I need the table Ores to be sorted but the first value is an object and i need it to be sorted by the Magnitude wich is the second value
for _, Ore in pairs(SpotObjects:GetChildren()) do
if Ore:IsA("BasePart") then
if Ore.Lvl1.Transparency == 0 then
OreMagnitude = (HumanoidRootPart.Position - Ore.Position).Magnitude
Ores[Ore] = OreMagnitude
end
end
end
table.sort(Ores)
for OresObject, i in pairs(Ores) do
print(OresObject, i)
end
When i do print its not printing it in order
1 answer
Log in to vote
2
table.sort does not work on dictionaries; infact it is impossible to sort dictionaries.

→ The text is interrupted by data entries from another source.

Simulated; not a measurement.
{"formula": "Y3Rh2PtSn3", "space_group": "P-62m", "property": "relaxed structure and formation energy", "method": {"name": "r²SCAN", "program": "dft", "known_error": "On alloys and other crystals with few anions or none in our tests, it missed measured formation enthalpies by 0.05 eV per atom and volumes by 1.5% on average. Its competing phases and elements may have used any of our builds. Put on one zero, their energies agreed within 0.13 meV per atom in nine of ten, but about one magnetic run in fifty ended in another state."}, "notes": ["A learned potential took the relaxation's first steps, and DFT finished it. No distortion of lower symmetry was looked for, except any that an order of spins or orbitals brings, so the crystal may be unstable against one.", "The values with spin–orbit coupling rest on a further run, with no atom moved. All the others leave it out.", "The hull is built from a list of measured and predicted phases of these elements, in the same method. Most of those were relaxed by a learned potential and then loosely by DFT, which in a few left the potential's cell as it was.", "In our tests the cohesive energies of 22 transition metals missed by 0.4 eV per atom on average, and a compound carries its elements' errors in proportion.", "The states at the Fermi level are averaged over about 0.1 eV.", "The formation energy is relative to hcp Y (ferromagnetic in r²SCAN, unlike the real metal; the moments lower that metal by about 40 meV per Y atom), fcc Rh, fcc Pt and grey Sn.", "Our list of phases has no other structure of this formula, so none was compared.", "r²SCAN puts grey tin, the reference for Sn, about 0.1 eV per atom too far below white tin, the metal (against the real difference in Mehl et al., arXiv:2010.07168). So a metal's formation energy can be about 0.1 eV too high for each Sn atom, as our fit to measured intermetallics also finds, with a wide scatter. That changes its energy above the hull only where elemental Sn is a competing phase."], "values": {"formation_energy_eV_per_atom": -1.004, "energy_above_hull_meV_per_atom": 43, "cohesive_energy_eV_per_atom": 5.3, "band_gap_eV": 0.0, "states_at_fermi_level_per_eV_per_atom": 0.5, "unenhanced_sommerfeld_coefficient_mJ_per_K2_per_mol_of_atoms": 1.18, "density_g_per_cm3": 8.9, "volume_Å3_per_atom": 21.23, "magnetic_order": "none", "formation_energy_with_spin_orbit_eV_per_atom": -0.998, "band_gap_with_spin_orbit_eV": 0.0, "states_at_fermi_level_with_spin_orbit_per_eV_per_atom": 0.51, "dimensions_of_bonding": 3, "is_polar": false, "nearest_neighbours_Å": {"Pt–Sn": 2.79, "Rh–Sn": 2.79, "Y–Rh": 3.01}, "neighbours": {"Y": "4 Rh at 3.01 Å, 1 Pt at 3.03 Å and 6 Sn (2 at 3.16 and 4 at 3.31 Å)", "Rh": "3 Sn at 2.79 Å and 6 Y at 3.01 Å", "Pt": "6 Sn at 2.79 Å and 3 Y at 3.03 Å", "Sn": "2 Pt at 2.79 Å, 2 Rh at 2.79 Å, 6 Y (2 at 3.16 and 4 at 3.31 Å) and 2 Sn at 3.43 Å"}, "shortest_distances_of_other_pairs_Å": {"Y–Y": 3.93, "Rh–Rh": 3.93, "Pt–Pt": 3.93}, "lowest_mixture_of_other_formulas": [{"formula": "YRhSn", "space_group": "P-62m", "share_of_atoms": 0.5, "formation_energy_eV_per_atom": -0.951, "structure_is_from": "the Materials Project"}, {"formula": "Y3RhPt2Sn3", "space_group": "P-62m", "share_of_atoms": 0.5, "formation_energy_eV_per_atom": -1.144, "structure_is_from": "OQMD"}], "energy_above_that_mixture_meV_per_atom": 43}, "structure": {"cell": {"a": 7.493, "c": 3.929}, "sites": [["Y", "3f", 0.4046, 0, 0], ["Rh", "2d", "1/3", "2/3", 0.5], ["Pt", "1a", 0, 0, 0], ["Sn", "3g", 0.7356, 0, 0.5]], "relaxed_in": "r²SCAN", "before_relaxation": {"source": "a calculated one from the Open Quantum Materials Database", "space_group": "P-62m", "cell": {"a": 7.595, "c": 3.875}, "sites": [["Y", "3f", 0.4012, 0, 0], ["Rh", "2d", "1/3", "2/3", 0.5], ["Pt", "1a", 0, 0, 0], ["Sn", "3g", 0.732, 0, 0.5]]}}, "notes_on_the_results": {"notes": ["No lower state came from starting with parallel or opposed spins."]}, "run_times": {"relaxation_and_ground_state": ["The learned potential PET-MAD, first guess at the structure, which DFT may not use (9 atoms): 11 s on 4 vCPUs (AMD EPYC).", "r²SCAN single point, 12 runs: from 11 s (9 atoms, 225 k-points, light settings) to 44 s (18 atoms, 5×5×5 k-mesh, spin-polarised, light settings) on 4 vCPUs (AMD EPYC), summing to 4.4 min.", "r²SCAN single point, 2 runs (18 atoms, spin-polarised, light settings): 30 s (180 k-points) and 32 s (162 k-points) on 16 vCPUs (AMD EPYC).", "r²SCAN relaxation (9 atoms, 250 k-points, 5 steps): 29 s on 4 vCPUs (AMD EPYC).", "r²SCAN single point with band energies (9 atoms, 270 k-points, bands at 128 k-points): 13 s on 16 vCPUs (AMD EPYC).", "r²SCAN single point with density of states (9 atoms, 128 k-points, 1,024-point k-mesh for the density of states): 24 s on 4 vCPUs (AMD EPYC).", "r²SCAN+SOC single point with density of states (9 atoms, 128 k-points, 1,024-point k-mesh for the density of states): 24 s on 16 vCPUs (AMD EPYC).", "Together these used 48 vCPU-minutes."]}}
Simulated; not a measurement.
{"material": "CuGa₂ with Pd on 1 of 7 Cu sites", "family": "alloyed compounds of solder joints and wire bonds", "design": {"compound": "CuGa2", "pad_additive": "Pd", "pad_percent": 10, "solder_additive": "none", "solder_percent": 50}, "formula": "Cu6PdGa14", "started_from": "a measured structure of the plain compound (Zeitschrift für Metallkunde 63, 52, 1972; Crystallography Open Database 1524302)", "space_group_of_that_start": "P4/mmm", "method": "r²SCAN, at 0 K, with the cell and atoms relaxed and without spin–orbit coupling", "check_against_measurements": {"summary": "For plain compounds the change of volume passed its check against diffraction, where differences between two missed by 1.6 percentage points (root mean square, 106 crystals), or 2.1 for those of Fe and Co (19). So did an additive's effect on it in alloys without Fe or Co, missing by 0.8 in 10 series. The heat was compared with calorimetry on 52 crystals, and on 11 additions, whose effects it missed by 3.7 kJ for each mole of atoms, against a bar of 2.5, and the energy above rivals is unchecked.", "properties": {"change of volume": {"bar": "missed, with an error in an additive's effect of 1.01 percentage points in alloys with Fe or Co, the only ones that missed, against a bar of 1 and 1.7 for predicting no change", "least_change_taken_as_resolved": "2.2 percentage points"}, "heat of reaction": {"bar": "missed, with an error in a change of 11 kJ for each mole of atoms, against a bar of 8 and 27 for predicting no change", "least_change_taken_as_resolved": "11.1 kJ/mol of atoms"}}}, "warnings": "The compound is in the lowest of the ordered structures that were tried, which isn't always the one that is known, and it may form only when hot or under pressure. Most measured compounds of Cu, Ni, Fe and Co give out more heat than is calculated, so a positive heat needn't mean that one doesn't form. The rivals are the elements and a list of binary compounds, calculated in the same way, with no solid solutions or ternary compounds. Phonons aren't tested.", "volume_change_on_forming_from_the_solid_elements_percent": -8.4, "heat_of_formation_kJ_per_mole_of_atoms": -12.79, "energy_above_its_rivals_kJ_per_mole_of_atoms": 0.07, "rivals_lowest_mixture_by_shares_of_the_atoms": {"Cu9Ga4": 0.015, "CuGa2": 0.827, "Pd3Ga7": 0.159}, "largest_move_of_an_atom_on_relaxing_angstrom": 0.09, "largest_strain_of_the_cells_shape_percent": 1.1, "passes_the_test_of_stability": true, "test_of_stability": "On relaxing, no atom moves by over 0.6 Å and the cell's shape strains by at most 12%. The crystal also lies at most 5 kJ for each mole of atoms above its rivals, or, if the compound without additives already lies above its own rivals, at most 5 kJ more than that.", "volume_cubic_angstrom_per_atom": 15.364, "density_g_per_cm3": 7.534, "structure_before_relaxing": {"cell_angstrom": [[6.2954, 0.0, 0.0], [1.2591, 6.9289, 0.0], [2.5182, 2.1243, 7.3888]], "symbols": ["Cu", "Ga", "Ga", "Cu", "Ga", "Ga", "Cu", "Ga", "Ga", "Cu", "Ga", "Ga", "Cu", "Ga", "Ga", "Cu", "Ga", "Ga", "Pd", "Ga", "Ga"], "fractional_positions": [[0.85714, 0.78571, 0.71429], [0.65571, 0.68857, 0.51643], [0.77286, 0.45429, 0.34071], [0.71429, 0.07143, 0.42857], [0.51286, 0.97429, 0.23071], [0.63, 0.74, 0.055], [0.57143, 0.35714, 0.14286], [0.37, 0.26, 0.945], [0.48714, 0.02571, 0.76929], [0.42857, 0.64286, 0.85714], [0.22714, 0.54571, 0.65929], [0.34429, 0.31143, 0.48357], [0.28571, 0.92857, 0.57143], [0.08429, 0.83143, 0.37357], [0.20143, 0.59714, 0.19786], [0.14286, 0.21429, 0.28571], [0.94143, 0.11714, 0.08786], [0.05857, 0.88286, 0.91214], [0.0, 0.5, 0.0], [0.79857, 0.40286, 0.80214], [0.91571, 0.16857, 0.62643]]}, "structure_after_relaxing": {"cell_angstrom": [[6.3396, 0.0027, -0.0065], [1.2709, 6.8878, -0.0494], [2.5291, 2.0615, 7.3723]], "symbols": ["Cu", "Ga", "Ga", "Cu", "Ga", "Ga", "Cu", "Ga", "Ga", "Cu", "Ga", "Ga", "Cu", "Ga", "Ga", "Cu", "Ga", "Ga", "Pd", "Ga", "Ga"], "fractional_positions": [[0.85328, 0.79073, 0.7099], [0.64949, 0.69511, 0.52132], [0.77828, 0.44331, 0.34102], [0.71358, 0.06916, 0.43126], [0.51341, 0.98072, 0.2342], [0.62597, 0.73361, 0.04823], [0.5747, 0.35312, 0.1474], [0.37403, 0.26639, 0.95177], [0.48659, 0.01928, 0.7658], [0.4253, 0.64688, 0.8526], [0.22172, 0.55669, 0.65898], [0.35051, 0.30489, 0.47868], [0.28642, 0.93084, 0.56874], [0.08101, 0.83736, 0.37787], [0.21234, 0.58784, 0.1937], [0.14672, 0.20927, 0.2901], [0.94033, 0.11817, 0.09742], [0.05967, 0.88183, 0.90258], [0.0, 0.5, -0.0], [0.78766, 0.41216, 0.8063], [0.91899, 0.16264, 0.62213]]}, "additives_sites": "One ordered arrangement, the lowest that the learned potential PET-MAD found on relaxing candidates. It also gave the starting volume.", "unused_percentage": "Where the design's additive is \"none\", nothing is added, and the percentage beside it has no effect.", "run_times": ["search of arrangements with the learned potential PET-MAD (21 atoms): 18 s on 16 vCPUs (Intel Xeon).", "r²SCAN relaxation of the cell, 2 runs (21 atoms): 203 to 535 s each on 16 vCPUs (AMD EPYC).", "r²SCAN bands in the DFT code (21 atoms): 57 s on 16 vCPUs (AMD EPYC)."]}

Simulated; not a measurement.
{"formula": "Mn2Fe2Ru", "space_group": "C2/m", "property": "relaxed structure and formation energy", "method": {"name": "r²SCAN", "program": "dft", "known_error": "On magnetic metals in our tests, it missed measured formation enthalpies by 0.08 eV per atom and volumes by 2% on average. Its competing phases and elements may have used any of our builds. Put on one zero, their energies agreed within 0.13 meV per atom in nine of ten, but about one magnetic run in fifty ended in another state."}, "notes": ["A learned potential took the relaxation's first steps, and DFT finished it. No distortion of lower symmetry was looked for, except any that an order of spins or orbitals brings, so the crystal may be unstable against one.", "The hull is built from a list of measured and predicted phases of these elements, in the same method. Most of those were relaxed by a learned potential and then loosely by DFT, which in a few left the potential's cell as it was.", "In our tests the cohesive energies of 22 transition metals missed by 0.4 eV per atom on average, and a compound carries its elements' errors in proportion.", "The states at the Fermi level are averaged over about 0.1 eV.", "A label such as Mn1 counts that element's sites, in the structure's order.", "The formation energy is relative to antiferromagnetic δ-Mn (lower in r²SCAN than its usual form), ferromagnetic bcc Fe and hcp Ru.", "Our list of phases has no other structure of this formula, so none was compared.", "r²SCAN puts the magnetic metals Cr, Fe and Co too low in energy beside many of their compounds, so one that has been made can seem unstable, most of all where that element is among its competing phases. In our tests, the formation energies of CoSb, Co₂P, Zr₂Co, HfCo₂, FeGe, FeSi and Cr₃Si lay about 0.1 to 0.2 eV per atom above measured ones, but those of Pt's alloys with Cr or Fe (CrPt₃, FePt, FePt₃ and Fe₃Pt) lay about as far below.", "r²SCAN can give a metal moments that are too large, or that the real one lacks, and can choose the wrong order.", "r²SCAN's large moments on Mn made several metals' volumes over 5% too large in our tests."], "caution": "Some of these results are doubtful; see the notes after them.", "structure": {"cell": {"a": 14.704, "b": 3.061, "c": 5.826, "beta": 101.09}, "sites": [["Mn", "4i", -0.0045, 0, 0.2527], ["Mn", "4i", 0.2006, 0, 0.8498], ["Fe", "4i", 0.1998, 0, 0.3648], ["Fe", "4i", 0.3945, 0, 0.4622], ["Ru", "4i", 0.397, 0, 0.9393]], "relaxed_in": "r²SCAN", "before_relaxation": {"source": "a calculated one from the Alexandria database", "space_group": "C2/m", "cell": {"a": 15.379, "b": 2.548, "c": 5.959, "beta": 106.08}, "sites": [["Mn", "4i", 0.0186, 0, 0.2333], ["Mn", "4i", 0.2169, 0, 0.8063], ["Fe", "4i", 0.1839, 0, 0.3918], ["Fe", "4i", 0.4157, 0, 0.4178], ["Ru", "4i", 0.3837, 0, 0.9807]]}}, "values": {"formation_energy_eV_per_atom": 0.004, "energy_above_hull_meV_per_atom": 89, "cohesive_energy_eV_per_atom": 4.41, "band_gap_eV": 0.0, "states_at_fermi_level_per_eV_per_atom": 0.6, "unenhanced_sommerfeld_coefficient_mJ_per_K2_per_mol_of_atoms": 1.41, "density_g_per_cm3": 8.33, "volume_Å3_per_atom": 12.87, "magnetic_order": "antiferromagnetic", "kind_of_order_is_decided_in_this_method": true, "net_moment_μB_per_formula_unit": 0.0, "dimensions_of_bonding": 3, "is_polar": false, "nearest_neighbours_Å": {"Fe–Fe": 2.41, "Fe–Ru": 2.56, "Mn–Mn": 2.56, "Mn–Fe": 2.57}, "neighbours": {"Mn1": "5 Fe (4 at 2.59 and 1 at 2.95 Å), 4 Ru at 2.60 Å and 5 Mn at 2.83 to 3.06 Å", "Mn2": "5 Mn (2 at 2.56, 1 at 2.83 and 2 at 3.06 Å), 3 Ru (2 at 2.57 and 1 at 2.83 Å) and 6 Fe at 2.57 to 3.00 Å", "Fe1": "5 Fe (2 at 2.41, 2 at 2.47 and 1 at 2.81 Å), 2 Ru at 2.56 Å and 5 Mn at 2.60 to 3.00 Å", "Fe2": "6 Fe (2 at 2.41 and 4 at 2.81 to 3.06 Å), 6 Mn (2 at 2.57 and 4 at 2.59 Å) and 2 Ru at 2.77 and 3.05 Å", "Ru": "4 Fe (2 at 2.56, 1 at 2.77 and 1 at 3.05 Å), 7 Mn (2 at 2.57, 4 at 2.60 and 1 at 2.83 Å) and 3 Ru (1 at 2.98 and 2 at 3.06 Å)"}, "lowest_mixture_of_other_formulas": [{"formula": "Mn3Ru", "space_group": "P4/mmm", "share_of_atoms": 0.4, "formation_energy_eV_per_atom": -0.151, "structure_is_from": "our own calculations"}, {"formula": "Fe", "share_of_atoms": 0.4}, {"formula": "MnRu", "space_group": "Pm-3m", "share_of_atoms": 0.2, "formation_energy_eV_per_atom": -0.122, "structure_is_by_analogy": true}], "energy_above_that_mixture_meV_per_atom": 89}, "notes_on_the_results": {"notes": ["The crystal's relaxation moved far from the starting structure."]}, "run_times": {"relaxation_and_ground_state": ["The learned potential PET-OMat, first guess at the structure, which DFT may not use (10 atoms): 7 s on 4 vCPUs (AMD EPYC).", "r²SCAN single point (10 atoms, 108 k-points, spin-polarised): 96 s on 4 vCPUs (Intel Xeon).", "r²SCAN single point, 3 runs (10 atoms, 405 k-points, spin-polarised, light settings): 37 to 95 s each on 16 vCPUs, summing to 3.0 min.", "r²SCAN relaxation, 8 runs (spin-polarised): from 17 s (10 atoms, 360 k-points, 4 steps) to 3.9 min (10 atoms, 360 k-points, 16 steps) on 16 vCPUs, summing to 9.3 min.", "r²SCAN single point, 67 runs (spin-polarised): from 9 s (10 atoms, 405 k-points, light settings) to 67 s (20 atoms, 200 k-points, light settings) on 16 vCPUs, summing to 29 min.", "r²SCAN single point with band energies (20 atoms, 400 k-points, bands at 270 k-points, spin-polarised): 1.9 min on 16 vCPUs (Intel Xeon).", "Together these used 12 vCPU-hours."]}}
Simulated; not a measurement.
{"formula": "Ba2ZnSbO6", "space_group": "R-3m", "property": "relaxed structure and formation energy", "method": {"name": "r²SCAN", "program": "dft", "known_error": "On oxides and halides in our tests, it missed measured formation enthalpies by 0.07 eV per atom and volumes by 1% on average. Its competing phases and elements may have used any of our builds. Put on one zero, their energies agreed within 0.13 meV per atom in nine of ten, but about one magnetic run in fifty ended in another state."}, "notes": ["A learned potential took the relaxation's first steps, and DFT finished it. No distortion of lower symmetry was looked for, except any that an order of spins or orbitals brings, so the crystal may be unstable against one.", "The values with spin–orbit coupling rest on a further run, with no atom moved and the spins started along c. All the others leave it out.", "The hull is built from a list of measured and predicted phases of these elements, in the same method. Most of those were relaxed by a learned potential and then loosely by DFT, which in a few left the potential's cell as it was.", "A label such as Ba1 counts that element's sites, in the structure's order.", "The formation energy is relative to bcc Ba, hcp Zn, rhombohedral Sb and O₂ molecules.", "Our list of phases has no other structure of this formula, so none was compared.", "Its gap is called direct or indirect in the zone of the magnetic cell, which is twice as large as the crystal's primitive cell and folds its bands.", "By the formula's charges, its anions' p bands have holes, which r²SCAN tends to spread too far. A real crystal would probably trap those, on single anions or between two, and so have a wider gap.", "r²SCAN can choose the wrong magnetic order, or give one to a crystal that really has none."], "caution": "Some of these results are doubtful; see the notes after them.", "values": {"formation_energy_eV_per_atom": -2.138, "energy_above_hull_meV_per_atom": 80, "cohesive_energy_eV_per_atom": 4.65, "band_gap_eV": 0.29, "gap_is_direct": false, "least_direct_gap_eV": 0.34, "density_g_per_cm3": 6.42, "volume_Å3_per_atom": 14.42, "magnetic_order": "antiferromagnetic", "kind_of_order_is_decided_in_this_method": true, "net_moment_μB_per_formula_unit": 0.0, "formation_energy_with_spin_orbit_eV_per_atom": -2.134, "band_gap_with_spin_orbit_eV": 0.29, "dimensions_of_bonding": 3, "is_polar": false, "nearest_neighbours_Å": {"Sb–O": 1.94, "Zn–O": 2.0, "Ba–O": 2.91}, "neighbours": {"Ba1": "12 O (6 at 2.92, 3 at 3.00 and 3 at 3.11 Å) [BaO₁₂ anticuboctahedron]", "Ba2": "12 O (6 at 2.91, 3 at 2.98 and 3 at 2.99 Å) [BaO₁₂ cuboctahedron]", "Zn1": "6 O at 2.10 Å [ZnO₆ octahedron]", "Zn2": "6 O at 2.00 Å [ZnO₆ octahedron, angles 82 to 98°]", "Sb": "6 O (3 at 1.94 and 3 at 2.05 Å) [SbO₆ octahedron, angles 80 to 96°]", "O1 and O2": "1 Zn at 2.00 to 2.10 Å, 1 Sb at 1.94 to 2.05 Å (Zn–O–Sb 83 to 175°) and 4 Ba at 2.91 to 3.11 Å"}, "shortest_distances_of_other_pairs_Å": {"Zn–Sb": 2.67, "Ba–Sb": 3.47, "Ba–Zn": 3.57}, "lowest_mixture_of_other_formulas": [{"formula": "Ba3ZnSb2O9", "space_group": "P6_3/mmc", "share_of_atoms": 0.75, "formation_energy_eV_per_atom": -2.322, "structure_is_from": "the Materials Project"}, {"formula": "BaO2", "space_group": "I4/mmm", "share_of_atoms": 0.15, "formation_energy_eV_per_atom": -2.087, "structure_is_from": "the Materials Project"}, {"formula": "ZnO", "space_group": "P6_3mc", "share_of_atoms": 0.1, "formation_energy_eV_per_atom": -1.636, "structure_is_from": "the Materials Project"}], "energy_above_that_mixture_meV_per_atom": 80}, "structure": {"cell": {"a": 5.829, "c": 29.411}, "sites": [["Ba", "6c", 0, 0, 0.1258], ["Ba", "6c", 0, 0, 0.291], ["Zn", "3a", 0, 0, 0], ["Zn", "3b", 0, 0, 0.5], ["Sb", "6c", 0, 0, 0.4091], ["O", "18h", 0.1509, 0.8491, 0.4558], ["O", "18h", 0.1645, 0.8355, 0.6249]], "relaxed_in": "r²SCAN", "before_relaxation": {"source": "a calculated one from the Alexandria database", "space_group": "R-3m", "cell": {"a": 5.902, "c": 29.988}, "sites": [["Ba", "6c", 0, 0, 0.1253], ["Ba", "6c", 0, 0, 0.2909], ["Zn", "3a", 0, 0, 0], ["Zn", "3b", 0, 0, 0.5], ["Sb", "6c", 0, 0, 0.4096], ["O", "18h", 0.1522, 0.8478, 0.4546], ["O", "18h", 0.1642, 0.8358, 0.6252]]}}, "notes_on_the_results": {"notes": ["Through its 12 O, Ba1 shares faces with 7 Ba, 4 Zn and 3 Sb, and corners with 9 Ba and 3 Sb. Through its 12 O, Ba2 shares faces with 7 Ba, 3 Zn and 4 Sb, and corners with 9 Ba and 3 Zn. Through its 6 O, Zn1 shares faces with 8 Ba, and corners with 6 Sb. Through its 6 O, Zn2 shares faces with 6 Ba and 2 Sb, and corners with 6 Ba. Through its 6 O, Sb shares faces with 7 Ba and 1 Zn, and corners with 3 Ba and 3 Zn.", "Spin–orbit coupling changes the gap by at most a third, and on average narrows the direct gaps by under a third of the least one, so the bands are taken not to be inverted by it. Its band edges weren't searched for again with spin–orbit coupling, so its gap with that may be too wide."]}, "run_times": {"relaxation_and_ground_state": ["The learned potential PET-MAD, first guess at the structure, which DFT may not use (20 atoms): 13 s on 4 vCPUs (Intel Xeon).", "r²SCAN single point, 4 runs (20 atoms): from 9 s (64 k-points, light settings) to 19 s (98 k-points, spin-polarised, light settings) on 4 vCPUs (AMD EPYC), summing to 60 s.", "r²SCAN single point, 7 runs (spin-polarised): from 9 s (20 atoms, 128 k-points, light settings) to 27 s (40 atoms, 100 k-points) on 16 vCPUs (AMD EPYC), summing to 1.8 min.", "r²SCAN relaxation (20 atoms, 196 k-points, spin-polarised, 6 steps): 23 s on 16 vCPUs (AMD EPYC).", "r²SCAN single point with band energies, 3 runs (40 atoms, spin-polarised): from 21 s (24 k-points, bands at 10 k-points) to 99 s (100 k-points, bands at 101 k-points) on 16 vCPUs (AMD EPYC), summing to 3.3 min.", "r²SCAN+SOC single point with band energies (40 atoms, 24 k-points, bands at 10 k-points): 65 s on 16 vCPUs (AMD EPYC).", "Together these used 1.8 vCPU-hours."]}}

If your goal's to end up with an ore array sorted close to far, I have a better script:
local RootPart = --?
local ores = {}
--create arbitrary array of ores
for _,ore in ipairs(SpotObjects:GetChildren()) do
if ore:IsA("BasePart") and ore.Lvl1.Transparency==0 then
ores[#ores+1]=ore
end
end
--custom sort; sort() takes an optional function which manually compares values
--think of the default function as: function(a,b) return a < b end
table.sort(ores,function(ore1,ore2)
--comparing magnitudes will sort by distance
local mag1 = (ore1.Position-RootPart.Position).magnitude
local mag2 = (ore2.Position-RootPart.Position).magnitude
--you can flip the "<" to sort greatest-to-least
return mag1 < mag2
end)
print(unpack(ores))
might be typos but I hope you get it. (pls dont simply ignore like some ppl e.e)